As e-commerce continues to grow and evolve, parcel delivery and internet-based retail companies are looking with new-found interest at potential partnership with multifamily properties. That was the takeaway from a panel discussion featuring AvalonBay’s Karen Hollinger; UPS’s Alan Gershenhorn, the company’s chief commercial officer; and Amazon’s Peter Larsen, vice president of product management for the company’s delivery arm, during the 2016 NMHC Fall Board of Directors and Advisory Committee Meeting.
Both logistics executives noted a substantial shift in delivery trends, with residential delivery growth outpacing traditional business deliveries, as e-commerce growth has skyrocketed. Whereas brick-and-mortar retail is growing at roughly 2 percent a year, e-commerce growth is in the teens, said Gershenhorn. Consequently, 50 percent of UPS’s deliveries are now going to residences, he said.
This is a dramatic change from traditional delivery service, which has long been focused on delivering to businesses. But demographic changes, including more people living in higher density areas, are putting parcel delivery companies’ traditional approaches to getting packages to the consumer are coming under review. Both companies are looking for ways to partner to improve the customer delivery experience.
“We realized that we have a new customer-and that’s you,” Larsen told NMHC members, noting that the company now has a multifamily-specific team.
The other big challenge for delivery companies is changing consumer expectations. As more people buy more online, they expect to get their goods quickly, when they want it, wherever they want it. “We started with two-day delivery and now we’ve got two-hour delivery,” Larsen said.
With faster package delivery, many of the traditional challenges, such as the redelivery of packages when the recipient isn’t home, multiply. “Nobody likes to see the slip at your door that says, we tried to deliver and you weren’t here, so we took it back,” said Larsen. “And that affects our customer’s shopping experience with Amazon.”
UPS My Choice allows users to sign up to set delivery preferences, receive delivery notifications and manage packages and deliveries. This cuts down on the number of missed delivery slips that disappoint the customer and cost the company dollars for redelivery. Gershenhorn said roughly 25 million households have already signed up for the online service.
UPS Access Point is a network of designated package drop off and pick up stations, located in convenient locations. Users can redirect package deliveries to these stations to avoid having to wait for deliveries.
Similarly, Amazon has Amazon Lockers, self-service lockers where users can pick up packages at designated locations whenever they want, and Amazon Pick-Up Points, where customers designate an alternative pick-up location from the company’s network.
“The self-service model is probably the wave of the future,” said Larsen. “It’s a win-win-win. That’s what the consumer, the resident wants. It lowers your cost and you’re giving them what they want.”

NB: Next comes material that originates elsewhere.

Simulation summary

* B33 ZrPt, (001)-oriented surface, 10.7 Å film: PBEsol ⟨d_NN⟩ 2.700 Å, film thickness measured between the outermost atomic centers 8.382 Å, separation of the closest pair of atoms 2.677 Å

However, besides being an expensive solution, self-serve lockers also have their limitations. Both executives noted increases in specialty deliveries, such as oversized parcels like furniture and fresh food deliveries.
“We’re seeing a disproportionate level of growth in what we see as larger size packages,” said Gershenhorn. “It’s going to take this myriad of solutions-from the retailer to the carrier to your [apartment] complexes. That’s what it’s really all about. Our vision is connecting a global community through an intelligent logistics network. We’re talking about all of us; we all need to work together to achieve this transaction.”
Larsen agreed, adding that food deliveries is a huge area of anticipated growth. “I definitely see the range of locker solutions increasing over time. One of those things that we’re going to have to get better at over time is consumables-fresh goods and ultra-fast goods. The delivery mechanism will be the same, but faster, but where we put these things-hot or cold-is going to evolve over time.”